EN FR
EN FR


Section: New Results

Compilation for scalable on-chip parallelism

Participants : Antoniu Pop, Feng Li, Sven Verdoolaege, Govindarajan Ramaswamy, Albert Cohen.

Task-parallel programming models are getting increasingly popular. Many of them provide expressive mechanisms for inter-task synchronization. For example, OpenMP 4.0 will integrate data-driven execution semantics derived from the StarSs research language. Compared to data-parallel and fork-join models of parallelism, the advanced features being introduced into task-parallel models in turn enable improved scalability through load balancing, memory latency mitigation, mitigation of the pressure on memory bandwidth, and as a side effect, reduced power consumption.

We developed a systematic approach to compile a loop nest into concurrent, dependent tasks. We formulated a partitioning scheme based on the tile-to-tile dependences, represented as affine polyhedra. This scheme ensures at compilation time that tasks belonging to the same class have the same, fully explicit incoming and outgoing dependence patterns. This alleviates the burden of a full-blown dependence resolver to track the readiness of tasks at run time.
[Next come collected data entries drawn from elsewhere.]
First-principles data

According to HSE06, cotunnite-type barium chloride has a computed smallest valence-to-conduction band separation at the same k-point of 6.29 eV.

At the HSE06+D3 level, InNHF (space group Pmn2₁, #31) shows a computed smallest valence-to-conduction band separation at the same k-point of 2.43 eV, a computed energy gap including spin-orbit interaction of 2.43 eV, a theoretical density of 5.55 g/cm3 and an energy above the convex hull of competing phases of 53 meV per atom.

At the HSE06 level, ordered Sc₀.₂₅Ga₀.₇₅N (space group Pmn2₁, #31) shows a computed smallest valence-to-conduction band separation at the same k-point of 3.79 eV and a computed energy gap including spin-orbit interaction of 3.79 eV.

At the HSE06 level, Lu₂UZrO₈ (space group I4̄, #82) shows a computed smallest valence-to-conduction band separation at the same k-point of 3.87 eV, a theoretical density of 9.42 g/cm3 and an energy above the convex hull of competing phases of 22 meV per atom.

At the HSE06 level, Fe2VAl (space group R3m) shows a computed smallest valence-to-conduction band separation at the same k-point of 1.18 eV.

At the HSE06 level, CsRbBa₃IrTa₃O₁₃ (space group Cmcm, #63) shows a computed smallest valence-to-conduction band separation at the same k-point of 1.99 eV.

According to r2SCANh, In₈Ga₂₄BiP₃₁ (space group Cm, #8) has a computed smallest valence-to-conduction band separation at the same k-point of 1.89 eV, a computed energy gap including spin-orbit interaction of 1.78 eV, a theoretical density of 4.49 g/cm3 and an energy above the convex hull of competing phases of 39 meV per atom.

At the r2SCAN+U level, KLuCu₃Ni₃(P₂O₇)₄ (space group P2, #3) shows a computed smallest valence-to-conduction band separation at the same k-point of 1.96 eV.

At the HSE06 level, ordered Sc₀.₅Al₀.₅N (space group Pna2₁, #33) shows a computed smallest valence-to-conduction band separation at the same k-point of 4.26 eV.

According to HSE06, lutetium orthovanadate (LuVO₄) (space group Cmcm, #63) has a computed smallest valence-to-conduction band separation at the same k-point of 4.86 eV. In the lab, LuVO4 (I41/amd) shows a band gap of 3.87 eV (luminescence excitation spectra).

According to HSE06, WO3 (space group I-42d) has a computed smallest valence-to-conduction band separation at the same k-point of 4.60 eV. In the lab, WO3 (P21/c) shows a smallest direct gap of 3.5 eV (direct optical gap, photoelectrochemical).

According to HSE06, RhBO₃ (space group R3̄c, #167) has a computed smallest valence-to-conduction band separation at the same k-point of 3.23 eV.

We evaluated our approach and algorithms in the PPCG compiler, targeting OpenStream, our experimental data-flow task-parallel language with explicit inter-task dependences and a lightweight runtime. Experimental results demonstrate the effectiveness of the approach.

Part of this work also involved our colleagues from the POLYFLOW associate-team at the Indian Institute of Science, Bangalore, India.